Delete the row using the SalesOrderDetailID. For my query, its 113407:
delete from SalesLT.SalesOrderDetail where SalesOrderDetailID = 113407;
So what happens when I pass in the previous query using the 2 as the last_sync_value?
It shows the row as deleted as it should. Even though this row was created in a previous transaction, it no longer exists so for data consistency, it is marked as deleted no matter how many updates it might of had or when it was inserted. And passing in 3 gives the same results as above with the row marked as deleted. Very nice feature indeed!

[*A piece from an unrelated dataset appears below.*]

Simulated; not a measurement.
{"series": "The ideal strength of zinc-blende GaAs in tension along [1 1 1], with a guest on 1 of 8 Ga sites", "what_changes": "the guest", "about": "These values are gathered from the members' own records, and the series may have further members that aren't given here. A pair of members is compared in the methods that have both. The methods disagree on it if two put it in opposite orders, each by more than any stated margin, and it's otherwise too close to tell if one is within that margin. Signs are counted likewise. A percentage is null where the mean size is within the margin. Agreement between methods doesn't show that they're right.", "quantities": [{"quantity": "the peak stress, in GPa", "methods_and_checks": ["The ideal strength is the first peak of the true stress against the engineering strain, along a path that keeps the cell's periodicity and the symmetry that the load leaves. It is an upper bound for a crystal with no defects, and real ones usually fail far below it. Each functional followed its own path in VASP 6.6.1 (a patched build), but any value of HSE06's is an estimate from a single point. Earlier instabilities were tested only in the pure host. Values of this sort haven't been checked against measurements."], "members": [{"member": "Be", "note": "HSE06's estimate is rough, since on its coarser k-mesh the same estimate of r²SCAN's own stress is 14% off.", "r2SCAN": 12.6, "PBEsol": 12.8, "RPBE": 9.32, "HSE06": 12.5}, {"member": "B", "note": "HSE06's estimate is rough, since on its coarser k-mesh the same estimate of r²SCAN's own stress is 14% off.", "r2SCAN": 9.93, "PBEsol": 10.5, "RPBE": 7.25, "HSE06": 10.2}, {"member": "C", "note": "HSE06's estimate is rough, since on its coarser k-mesh the same estimate of r²SCAN's own stress is 10% off. In r²SCAN the structure changes abruptly, or the stress dips, just past 11.2% strain and 7.9 GPa, so its highest stress may be another form's. The functionals peak at very different strains, so they may not fail in the same way. At the highest stress, r²SCAN has a state with moments of up to 0.37 μB that is 7.9 meV an atom lower. On the same structure its stress is about 10.6 GPa, against 10.2 without spin.", "r2SCAN": 10.2, "PBEsol": 9.95, "RPBE": 4.63, "HSE06": 10.1}, {"member": "Mg", "note": "HSE06's estimate is rough, since on its coarser k-mesh the same estimate of r²SCAN's own stress is 10% off.", "r2SCAN": 11.3, "PBEsol": 10.8, "RPBE": 8.35, "HSE06": 11.5}, {"member": "Al", "note": "HSE06's estimate is rough, since on its coarser k-mesh the same estimate of r²SCAN's own stress is 8% off.", "r2SCAN": 13.3, "PBEsol": 13.0, "RPBE": 9.79, "HSE06": 13.1}, {"member": "Si", "r2SCAN": 11.8, "PBEsol": 11.8, "RPBE": 8.74, "HSE06": 12.0}, {"member": "Sc", "note": "HSE06's estimate is rough, since on its coarser k-mesh the same estimate of r²SCAN's own stress is 7% off.", "r2SCAN": 10.7, "PBEsol": 10.4, "RPBE": 7.83, "HSE06": 10.7}, {"member": "Zn", "note": "HSE06's estimate is rough, since on its coarser k-mesh the same estimate of r²SCAN's own stress is 10% off.", "r2SCAN": 13.3, "PBEsol": 13.1, "RPBE": 9.72, "HSE06": 13.3}, {"member": "Ge", "r2SCAN": 11.7, "PBEsol": 11.7, "RPBE": 8.63, "HSE06": 11.7}, {"member": "Y", "note": "HSE06's estimate is rough, since on its coarser k-mesh the same estimate of r²SCAN's own stress is 7% off.", "r2SCAN": 8.37, "PBEsol": 8.31, "RPBE": 6.2, "HSE06": 8.43}, {"member": "Cd", "note": "HSE06's estimate is rough, since on its coarser k-mesh the same estimate of r²SCAN's own stress is 9% off.", "r2SCAN": 11.7, "PBEsol": 11.6, "RPBE": 8.47, "HSE06": 11.6}], "agreement": {"margin": 0.2, "all methods": {"on_each_member's_sign": {"agree": 11, "disagree": 0}, "on_each_pair's_order": {"agree": 45, "disagree": 2, "too_close_to_tell": 8}}, "PBEsol against r2SCAN": {"on_each_member's_sign": {"agree": 11, "disagree": 0}, "on_each_pair's_order": {"agree": 48, "disagree": 1, "too_close_to_tell": 6}, "mean_difference": -0.0855, "mean_absolute_difference_as_percent_of_the_mean_size": 2.0, "mean_absolute_difference_in_changes_between_members_as_percent_of_their_mean_size": 18.5}, "RPBE against r2SCAN": {"on_each_member's_sign": {"agree": 11, "disagree": 0}, "on_each_pair's_order": {"agree": 48, "disagree": 2, "too_close_to_tell": 5}, "mean_difference": -3.27, "mean_absolute_difference_as_percent_of_the_mean_size": 28.8, "mean_absolute_difference_in_changes_between_members_as_percent_of_their_mean_size": 48.7}, "HSE06 against r2SCAN": {"on_each_member's_sign": {"agree": 11, "disagree": 0}, "on_each_pair's_order": {"agree": 48, "disagree": 0, "too_close_to_tell": 7}, "mean_difference": 0.0209, "mean_absolute_difference_as_percent_of_the_mean_size": 1.0, "mean_absolute_difference_in_changes_between_members_as_percent_of_their_mean_size": 10.0}}}, {"quantity": "the peak stress's change from the pure host's, in per cent", "methods_and_checks": ["The ideal strength is the first peak of the true stress against the engineering strain, along a path that keeps the cell's periodicity and the symmetry that the load leaves. It is an upper bound for a crystal with no defects, and real ones usually fail far below it. Each functional followed its own path in VASP 6.6.1 (a patched build), but any value of HSE06's is an estimate from a single point. Earlier instabilities were tested only in the pure host. Values of this sort haven't been checked against measurements."], "members": [{"member": "Be", "note": "HSE06's estimate is rough, since on its coarser k-mesh the same estimate of r²SCAN's own stress is 14% off.", "r2SCAN": -4.1, "PBEsol": -0.8, "RPBE": -2.6}, {"member": "B", "note": "HSE06's estimate is rough, since on its coarser k-mesh the same estimate of r²SCAN's own stress is 14% off.", "r2SCAN": -24.5, "PBEsol": -18.5, "RPBE": -24.3}, {"member": "C", "note": "HSE06's estimate is rough, since on its coarser k-mesh the same estimate of r²SCAN's own stress is 10% off. In r²SCAN the structure changes abruptly, or the stress dips, just past 11.2% strain and 7.9 GPa, so its highest stress may be another form's. The functionals peak at very different strains, so they may not fail in the same way. At the highest stress, r²SCAN has a state with moments of up to 0.37 μB that is 7.9 meV an atom lower. On the same structure its stress is about 10.6 GPa, against 10.2 without spin.", "r2SCAN": -22.7, "PBEsol": -22.6, "RPBE": -51.6}, {"member": "Mg", "note": "HSE06's estimate is rough, since on its coarser k-mesh the same estimate of r²SCAN's own stress is 10% off.", "r2SCAN": -14.1, "PBEsol": -15.7, "RPBE": -12.7}, {"member": "Al", "note": "HSE06's estimate is rough, since on its coarser k-mesh the same estimate of r²SCAN's own stress is 8% off.", "r2SCAN": 1.0, "PBEsol": 0.8, "RPBE": 2.3}, {"member": "Si", "r2SCAN": -10.1, "PBEsol": -8.5, "RPBE": -8.7}, {"member": "Sc", "note": "HSE06's estimate is rough, since on its coarser k-mesh the same estimate of r²SCAN's own stress is 7% off.", "r2SCAN": -18.8, "PBEsol": -18.7, "RPBE": -18.1}, {"member": "Zn", "note": "HSE06's estimate is rough, since on its coarser k-mesh the same estimate of r²SCAN's own stress is 10% off.", "r2SCAN": 1.6, "PBEsol": 2.0, "RPBE": 1.6}, {"member": "Ge", "r2SCAN": -11.4, "PBEsol": -9.2, "RPBE": -9.8}, {"member": "Y", "note": "HSE06's estimate is rough, since on its coarser k-mesh the same estimate of r²SCAN's own stress is 7% off.", "r2SCAN": -36.4, "PBEsol": -35.3, "RPBE": -35.2}, {"member": "Cd", "note": "HSE06's estimate is rough, since on its coarser k-mesh the same estimate of r²SCAN's own stress is 9% off.", "r2SCAN": -10.9, "PBEsol": -9.6, "RPBE": -11.5}], "agreement": {"margin": 2.0, "all methods": {"on_each_member's_sign": {"agree": 8, "disagree": 0, "too_close_to_tell": 3}, "on_each_pair's_order": {"agree": 46, "disagree": 1, "too_close_to_tell": 8}}, "PBEsol against r2SCAN": {"on_each_member's_sign": {"agree": 8, "disagree": 0, "too_close_to_tell": 3}, "on_each_pair's_order": {"agree": 48, "disagree": 0, "too_close_to_tell": 7}, "mean_difference": 1.3, "mean_absolute_difference_as_percent_of_the_mean_size": 11.5, "mean_absolute_difference_in_changes_between_members_as_percent_of_their_mean_size": 16.9}, "RPBE against r2SCAN": {"on_each_member's_sign": {"agree": 9, "disagree": 0, "too_close_to_tell": 2}, "on_each_pair's_order": {"agree": 48, "disagree": 1, "too_close_to_tell": 6}, "mean_difference": -1.84, "mean_absolute_difference_as_percent_of_the_mean_size": 24.9, "mean_absolute_difference_in_changes_between_members_as_percent_of_their_mean_size": 45.6}}}]}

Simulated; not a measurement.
{"title": "HF breaking the Ge–Ge back bond of (*Ge)₃GeF, with H₂O as the proton's relay, on Ge(111), with one H on each top Ge atom", "sort": "cleavage of a back bond", "process": "chemical etching, by neutral molecules or atoms in a vacuum, with no ions, light or solvent", "equation": "(*Ge)₃GeF + HF(g) + H₂O(g) → (*Ge)₂GeF₂ + *GeH + H₂O(g)", "notation": "A star marks an atom that is bound to the rest of the solid, a dot a dangling bond, and (g) one molecule or atom in the gas.", "surface": "Ge(111), with one H on each top Ge atom. On the reacting Ge atom, F took the place of H.", "molecules": ["HF, hydrogen fluoride", "H₂O, water"], "series": [{"series": "A molecule breaks one of a surface atom's bonds (the etchant: HF; the surface: Ge(111), with one H on each top Ge atom; the site: 1; the bond: to *Ge (a back bond); the atom's end groups: F; the atom's bonds to the solid: 3)", "what_changes": "the proton's relay", "here": "H₂O"}, {"series": "A molecule breaks one of a surface atom's bonds (the etchant: HF; the proton's relay: H₂O; the surface: Ge(111), with one H on each top Ge atom; the site: 1; the bond: to *Ge (a back bond); the atom's bonds to the solid: 3)", "what_changes": "the atom's end groups", "here": "F"}, {"series": "A molecule breaks one of a surface atom's bonds (the etchant: HF; the proton's relay: H₂O; the atom's end groups: F; the atom's bonds to the solid: 3; the kind of bond: one to the solid)", "what_changes": "the surface and its site, and where an atom has unlike bonds the one that breaks", "here": "Ge(111), with one H on each top Ge atom; site 1; (*Ge)₃GeF; bond to *Ge (a back bond)"},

Let’s change the change retention period see what happens:
ALTER DATABASE CTDemo SET CHANGE_TRACKING (CHANGE_RETENTION = 1 MINUTES); GO
The change tracking auto-cleanup job run about every 30 minutes so we can force the job after we wait one minute for the rows to expire with the following SQL:
CHECKPOINT 1 GO exec sys.sp_flush_CT_internal_table_on_demand GO
Passing in no parameters for sys.sp_flush_CT_internal_table_on_demand will clean up all side tables for all change tracking enabled tables, the syscommittab system table, and will also update the invalid and hardened cleanup versions. You can also pass in a table name to cleanup just that tables’s side table. In the above image, we see all 13 rows have been cleaned up from our side table and if you were to issue the query to get all changes from a side table with the CHANGETABLE function, you would get 0 rows:
SELECT * FROM CHANGETABLE(CHANGES SalesLT.SalesOrderDetail, 0) as CT
Change Tracking is a very powerful feature of the Azure SQL Database. We can use it for many use cases to extract just the rows that have changed over a set amount of time with very little overhead on the database. You can read more about Change Tracking in the documentation here. There are a few key concepts to remember; one is the version numbers are incremented by transactions. Two, remember to get and store the current version number if you are pulling for say an ETL process. That is the number you will need for the next job so that you get just the changes from that version number forward. And three, the retention period will flush the changes from all the change tracked tables so be sure to set an appropriate time that works with your process that is pulling the changes from the database.